So here I am today. I look and feel better than I have in perhaps the past decade, but it doesn’t feel like enough on many days. My body still isn’t what I would like it to be. I feel compelled to go for the maximum calorie burn on every workout. I regret my choice to hop on the stationary bike for an hour and “only” burn 350 calories when I could have burned 600 on the elliptical. I think about things like, “How will I be able to keep this up if I ever get married or have kids? I desperately want those things, but I don’t want to be chubby again either. I don’t want to be the wife who ‘lets herself go.’”

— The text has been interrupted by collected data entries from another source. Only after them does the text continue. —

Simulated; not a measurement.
{"formula": "Sr6Ag3Zn", "space_group": "P2_1/m", "property": "Bader charges", "method": {"name": "r²SCAN, with Bader's analysis of the density", "program": "our DFT code", "known_error": "In our tests on over 100 crystals, our DFT code's and VASP's mean charges of an element differed by 0.01 e in the median, and by about 0.3 e at most, in perchlorates, where our DFT code's match a calculation with all the electrons."}, "notes": ["Sites are numbered by element in the order of the structure's list, and are given only where an element's atoms differ by 0.05 e or more.", "A Bader charge is not an oxidation state: in a salt it's usually smaller, and in an alloy it also counts how the atoms share the space.", "Our own script averages the atoms' charges, and gives any maximum of the density on a bond between two like atoms of a non-metal or metalloid to those atoms.", "Electrons between the atoms, as in an electride, count as an atom's unless the density has a maximum there."], "values": {"mean_charges_e": {"Sr": 1.14, "Ag": -1.74, "Zn": -1.6}, "charges_of_unlike_sites_e": {"Sr1": 1.07, "Sr2": 1.09, "Sr3": 1.18, "Sr4": 1.26, "Sr5": 1.14, "Sr6": 1.09, "Ag1": -1.9, "Ag2": -1.36, "Ag3": -1.96}, "mean_basin_volumes_Å3": {"Sr": 28.6, "Ag": 51.6, "Zn": 46.4}}, "structure": {"cell": {"a": 12.072, "b": 4.556, "c": 14.597, "beta": 111.87}, "sites": [["Sr", "2e", 0.0173, 0.25, 0.3873], ["Sr", "2e", 0.064, 0.25, 0.9036], ["Sr", "2e", 0.3966, 0.25, 0.5802], ["Sr", "2e", 0.6576, 0.25, 0.9039], ["Sr", "2e", 0.661, 0.25, 0.201], ["Sr", "2e", 0.7438, 0.25, 0.6742], ["Ag", "2e", 0.1655, 0.25, 0.1561], ["Ag", "2e", 0.4237, 0.25, 0.9736], ["Ag", "2e", 0.8054, 0.25, 0.4684], ["Zn", "2e", 0.4156, 0.25, 0.2741]], "relaxed_in": "r²SCAN", "starting_structure": "a calculated one from the Alexandria database"}, "ground_state": {"method": "r²SCAN", "program": "our DFT code", "energy_above_hull_meV_per_atom": 56, "magnetic_order": "none"}, "run_times": {"this_property": ["Our DFT code, r²SCAN single point with Bader charges (20 atoms, 140 k-points): 58 s on 16 vCPUs (Intel Xeon)."]}}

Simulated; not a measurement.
{"formula": "CoNiCuSi", "space_group": "F-43m", "property": "band gap", "method": {"name": "HSE06, without phonons or spin–orbit coupling", "program": "dft", "known_error": "In our tests HSE06 closed several narrow gaps, of up to 0.3 eV, and an optical one of 0.75 eV. A zero can also be false where the real crystal has a lower symmetry."}, "notes": ["The remaining notes are on the crystal's structure and ground state.", "r²SCAN puts the magnetic metals Cr, Fe and Co too low in energy beside many of their compounds, so one that has been made can seem unstable, most of all where that element is among its competing phases.", "r²SCAN can give a metal moments that are too large, or that the real one lacks, and can choose the wrong order."], "caution": "The crystal's structure or ground state is in some doubt; see the notes after the results.", "values": {"band_gap_eV": 0.0}, "structure": {"cell": {"a": 5.563}, "sites": [["Co", "4a", 0, 0, 0], ["Ni", "4b", 0.5, 0.5, 0.5], ["Cu", "4c", 0.25, 0.25, 0.25], ["Si", "4d", 0.75, 0.75, 0.75]], "relaxed_in": "r²SCAN", "starting_structure": "a calculated one from the Open Quantum Materials Database"}, "ground_state": {"method": "r²SCAN", "program": "dft", "energy_above_hull_meV_per_atom": 55, "band_gap_eV": 0.0, "magnetic_order": "antiferromagnetic"}, "notes_on_the_results": {"notes": ["The remaining notes are on the crystal's structure and ground state.", "In its magnetic order, a distortion strains the crystal by up to 0.2%, which is averaged out in the structure that is given."]}, "run_times": {"this_property": ["HSE06 single point with band energies (8 atoms, 245 k-points, bands at 7 k-points, spin-polarised): 57 s on 16 vCPUs (AMD EPYC).", "HSE06 single point (8 atoms, 245 k-points, spin-polarised): 37 s on 16 vCPUs (AMD EPYC).", "Together these used 25 vCPU-minutes."]}}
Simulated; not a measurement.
{"formula": "GaAl7O12", "space_group": "R-3", "property": "core-level binding energy in X-ray photoemission", "of": {"line": "Al 2p3/2"}, "method": {"name": "HSE06 without the valence electrons' spin–orbit coupling, with a core electron taken out of one atom in a supercell of 80 atoms, and the valence electrons relaxed (ΔSCF)", "program": "dft", "known_error": "In our tests without moments, this calculation in HSE06 missed 25 measured lines of B to Ti by 0.45 eV on average, mostly on the low side."}, "notes": ["The hole leaves the supercell charged. The DFT code adds 0.74 eV for its periodic images, with the electrons' permittivity of 3.1 to 3.2 that it gives in r²SCAN.", "Counted from the valence band's top, an energy tells as much of that top as of the atom's charge, and a spectrum that is counted from the Fermi level would lie higher.", "The sites of Al are numbered as the structure lists them, and a value without a site is the mean over its atoms.", "The energies are the calculation's own, with no measured line to set their scale. In the supercell, the DFT code's search for a lower state of the electrons was off. Satellites, vibrations and surfaces are left out.", "The remaining notes are on the crystal's structure and ground state.", "The gap in r²SCAN is typically 20 to 30% too narrow, by our tests."], "structure": {"cell": {"a": 9.575, "c": 13.056}, "sites": [["Ga", "6c", 0, 0, 0.1435], ["Al", "6c", 0, 0, 0.3511], ["Al", "18f", 0.0017, 0.5011, 0.1475], ["Al", "18f", 0.0024, 0.5004, 0.3514], ["O", "18f", 0.0005, 0.347, 0.7513], ["O", "18f", 0.0025, 0.1565, 0.2523], ["O", "18f", 0.0138, 0.179, 0.5833], ["O", "18f", 0.0139, 0.8276, 0.0815]], "relaxed_in": "r²SCAN", "starting_structure": "an ordered model of a disordered alloy, made by putting other elements into a structure from the Materials Project or the Crystallography Open Database and relaxing it with the learned potential PET-OMat"}, "values": {"binding_energy_from_the_valence_band_top_eV": 70.87, "binding_energy_from_the_valence_band_top_by_site_eV": {"Al1": 70.84, "Al2": 70.92, "Al3": 70.84}, "counted_from": "the valence band's top"}, "ground_state": {"method": "r²SCAN", "program": "dft", "energy_above_hull_meV_per_atom": 8, "magnetic_order": "none"}, "notes_on_the_results": {"notes": ["The same calculation in plain r²SCAN gives a mean of 73.26 eV. Part of that difference is the core's own, and alike in all of the element's crystals."]}, "run_times": {"this_property": ["HSE06 single point (40 atoms, 18 k-points): 20 s on 16 vCPUs (AMD EPYC).", "r²SCAN DFPT permittivity and Born charges with their ground state (40 atoms, 32 k-points, further k-points of its own for the field's response): 16 s on 16 vCPUs (AMD EPYC).", "pydefect, image-charge correction: 2 s on 4 vCPUs (AMD EPYC).", "HSE06 ΔSCF core-level binding energy from a ground state and a spin-polarised core-hole run, 3 runs (80 atoms, 9 k-points): 11 to 27 min each on 16 vCPUs (AMD EPYC), summing to 64 min.", "r²SCAN single point (40 atoms, 18 k-points): 11 s on 4 vCPUs (AMD EPYC).", "r²SCAN ΔSCF core-level binding energy from a ground state and a spin-polarised core-hole run, 3 runs (80 atoms, 9 k-points): 45 to 63 s each on 16 vCPUs (AMD EPYC), summing to 2.7 min.", "Together these used 18 vCPU-hours."]}}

On one of those evenings alone in the gym, I was thumbing through a fitness magazine, and followed a little flow chart that asked questions about how often you work out, do you skip social activities if they conflict with your workout schedule, how do you feel when you miss a workout, etc. At the end of the chart, I ended up squarely in the bucket that said, “You need to give yourself a break sometimes.”

And it’s true.

People say “You look great!” and ask, “What’s your secret?” I answer, “Walking, elliptical training, yoga, weights, and now Zumba.” In my head, though, my snarky (and somewhat true) answer is “Self-loathing.” There are some very healthy aspects to what I’m doing –exercise being great for the body and mind– but I’m also realizing that on the other side of the coin of exercising in the name of health is punishing myself for not being as beautiful, skinny, and athletic as other women. I’ve long struggled with feeling less worthy of love than the svelte and glamorous women around me. “I can’t force my frame into a single-digit pant size, but dammit, I can be better than I was, and then maybe whatever man chooses me won’t feel like he got short-changed in the hotness department.”

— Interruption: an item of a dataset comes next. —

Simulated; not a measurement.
{"formula": "Zr3GaC2", "space_group": "P6_3/mmc", "property": "phonon-limited electrical resistivity", "method": {"name": "An attempt at harmonic phonons and their coupling to the electrons by linear response in r²SCAN, without spin–orbit coupling", "program": "dft", "known_error": "In our tests, several metals that have been made had an imaginary phonon in PBEsol, and of the 48 that didn't, three had one in r²SCAN."}, "structure": {"cell": {"a": 3.345, "c": 19.485}, "sites": [["Zr", "2a", 0, 0, 0], ["Zr", "4f", "1/3", "2/3", 0.1333], ["Ga", "2b", 0, 0, 0.25], ["C", "4f", "1/3", "2/3", 0.5726]], "relaxed_in": "r²SCAN", "starting_structure": "a calculated one, made by putting other elements into a structure from the Materials Project or the Crystallography Open Database and relaxing it with the learned potential PET-OMat"}, "values": {"resistivity_300K_microohm_cm": null}, "ground_state": {"method": "r²SCAN", "program": "dft", "energy_above_hull_meV_per_atom": 0, "magnetic_order": "none"}, "notes_on_the_results": {"notes": ["No value is given. In r²SCAN it has an imaginary harmonic phonon, of 5.0i meV at q = (0.5, 0, 0) in the reciprocal axes of the cell that is given. The crystal may distort, or be held by its atoms' own motion, or the functional may be wrong. In that phonon, Ga has 95% of the atoms' mean square displacement. That displacement is 96% in the plane of a and b. Of the mean square motion between Ga and its nearest neighbours (Zr), 13% is along the bonds and the rest across them."]}, "run_times": {"this_property": ["r²SCAN single point, 2 runs (12 atoms): 9 s (98 k-points) and 15 s (675 k-points) on 4 vCPUs (AMD EPYC).", "r²SCAN relaxation (12 atoms, 242 k-points, 3 steps): 7 s on 16 vCPUs (AMD EPYC).", "r²SCAN DFPT electron–phonon coupling with its ground state, Boltzmann resistivity and Eliashberg equations, stopped early after an imaginary phonon (12 atoms, 128 k-points, 16-point q-mesh): 1.8 min on 60 vCPUs (Intel Xeon).", "Together these used 1.9 vCPU-hours."]}}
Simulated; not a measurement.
{"formula": "Cs2SO3", "space_group": "P-3m1", "property": "band gap", "method": {"name": "HSE06, without phonons or spin–orbit coupling, but for the values that name the coupling", "program": "dft", "known_error": "In our tests on crystals other than halides to which it gave 4 to 6 eV, HSE06 missed 14 measured band gaps by 0.4 eV on average, nearly always too narrow, and 28 edges of absorption by as much, either way."}, "notes": ["HSE06's band edges were sought on its k-mesh, at points where the ground state's bands lie at or near their edges, and where its own levels pointed to a narrower gap. So a place that symmetry doesn't fix is usually taken from those bands, and is only rough.", "Coordinates of k are in the reciprocal axes of the conventional cell."], "values": {"band_gap_eV": 5.58, "gap_type": "indirect", "valence_top_at": "L", "conduction_bottom_at": "near k = (0.28, 0, 0.34)", "least_direct_gap_eV": 5.65, "least_direct_gap_at": "near k = (0.31, 0, 0.4)", "band_gap_with_spin_orbit_eV": 5.57}, "structure": {"cell": {"a": 6.452, "c": 7.864}, "sites": [["Cs", "1a", 0, 0, 0], ["Cs", "1b", 0, 0, 0.5], ["Cs", "2d", "1/3", "2/3", 0.1794], ["S", "2d", "1/3", "2/3", 0.6926], ["O", "6i", 0.2075, 0.7925, 0.7701]], "relaxed_in": "r²SCAN", "starting_structure": "a calculated one from the Alexandria database"}, "ground_state": {"method": "r²SCAN", "program": "dft", "energy_above_hull_meV_per_atom": 102, "band_gap_eV": 4.7, "magnetic_order": "none"}, "notes_on_the_results": {"notes": ["At their nearest, the two edges' k-points lie 0.28 Å⁻¹ apart.", "The gap with spin–orbit coupling is HSE06's, less the 0.01 eV that the coupling takes from the gap in r²SCAN on this structure."]}, "run_times": {"this_property": ["HSE06 single point with band energies (12 atoms, 18 k-points, bands at 5 k-points): 17 s on 16 vCPUs (Intel Xeon).", "r²SCAN+SOC single point with band energies (12 atoms, 36 k-points, with a search for the band edges over many further k-points): 13 s on 16 vCPUs (Intel Xeon).", "Together these used 8.0 vCPU-minutes.", "Of these, the runs added for a study of the band edges with spin–orbit coupling (methods run: r²SCAN+SOC) used 3.5 vCPU-minutes.", "A calculation may also rest on runs that weren't added for it."]}}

It all goes back to the lie of the Great Enemy, as so eloquently described in the book Captivating. Satan paralyzes women with the notion that we’re “too much and not enough.” I’m too tall. I’m too curvy. I’m too uncoordinated. I’m not skinny enough. I’m not graceful enough. I’m not pretty enough. I’m not desirable enough to get a man. Lest you men think the lie stops at such a shallow level, it includes much more. I’m too independent. I’m too standoffish. I’m too critical. I’m not compassionate enough. I’m not smart enough. I’m not self-disciplined enough.

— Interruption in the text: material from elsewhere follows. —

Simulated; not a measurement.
{"formula": "RhOF", "space_group": "Pmmn", "property": "band gap", "method": {"name": "HSE06, without phonons or spin–orbit coupling, but for the values that name the coupling", "program": "dft", "known_error": "In our tests on 13 compounds of Ru, Rh or Os without moments, to which it gave under 2.3 eV, HSE06's gap was always wider than the measured one, by 0.35 eV on average."}, "values": {"band_gap_eV": 2.11, "gap_type": "direct", "valence_top_at": "Γ", "conduction_bottom_at": "Γ", "least_direct_gap_eV": 2.11, "band_gap_with_spin_orbit_eV": 2.13}, "structure": {"origin_choice": 2, "cell": {"a": 3.087, "b": 4.016, "c": 5.502}, "sites": [["Rh", "2a", 0.25, 0.25, 0.157], ["O", "2b", 0.25, 0.75, 0.0806], ["F", "2b", 0.25, 0.75, 0.6058]], "relaxed_in": "r²SCAN+rVV10", "starting_structure": "a calculated one from the Open Quantum Materials Database"}, "ground_state": {"method": "r²SCAN+rVV10", "program": "dft", "energy_above_hull_meV_per_atom": 65, "band_gap_eV": 0.54, "magnetic_order": "none"}, "notes_on_the_results": {"notes": ["The gap with spin–orbit coupling is HSE06's, plus the 0.02 eV that the coupling adds to the gap in r²SCAN on this structure."]}, "run_times": {"this_property": ["HSE06 single point with band energies (6 atoms, 315 k-points, bands at 11 k-points): 11 s on 16 vCPUs (AMD EPYC).", "r²SCAN single point, 2 runs (6 atoms): 4 s (120 k-points) and 9 s (540 k-points) on 4 vCPUs (AMD EPYC).", "r²SCAN single point with band energies, 2 runs (6 atoms, 300 k-points): 6 s (bands at 10 k-points) and 10 s (bands at 300 k-points) on 4 vCPUs (AMD EPYC).", "r²SCAN+SOC single point with band energies (6 atoms, 224 k-points, with a search for the band edges over many further k-points): 7 s on 16 vCPUs (AMD EPYC).", "Together these used 6.7 vCPU-minutes.", "Of these, the runs added for a study of the band edges with spin–orbit coupling (methods run: r²SCAN, r²SCAN+SOC) used 3.8 vCPU-minutes.", "A calculation may also rest on runs that weren't added for it."]}}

And so the exercise I’m doing is generally quite good for me, but the Enemy is ruining it with guilt that it’s not enough. I’m not enough. And that needs to stop. I need to keep making good choices for my health, but not get so beat up in the process.

“My name is Lisa, and I’m an exercise addict. I need to find a better balance. I need to be nicer to myself. But mostly, I need to find God’s grace to a woman He created to be tall, curvy, introspective and just as worthy of love as the petite, athletic, seemingly picture-perfect women He also created. Amen.”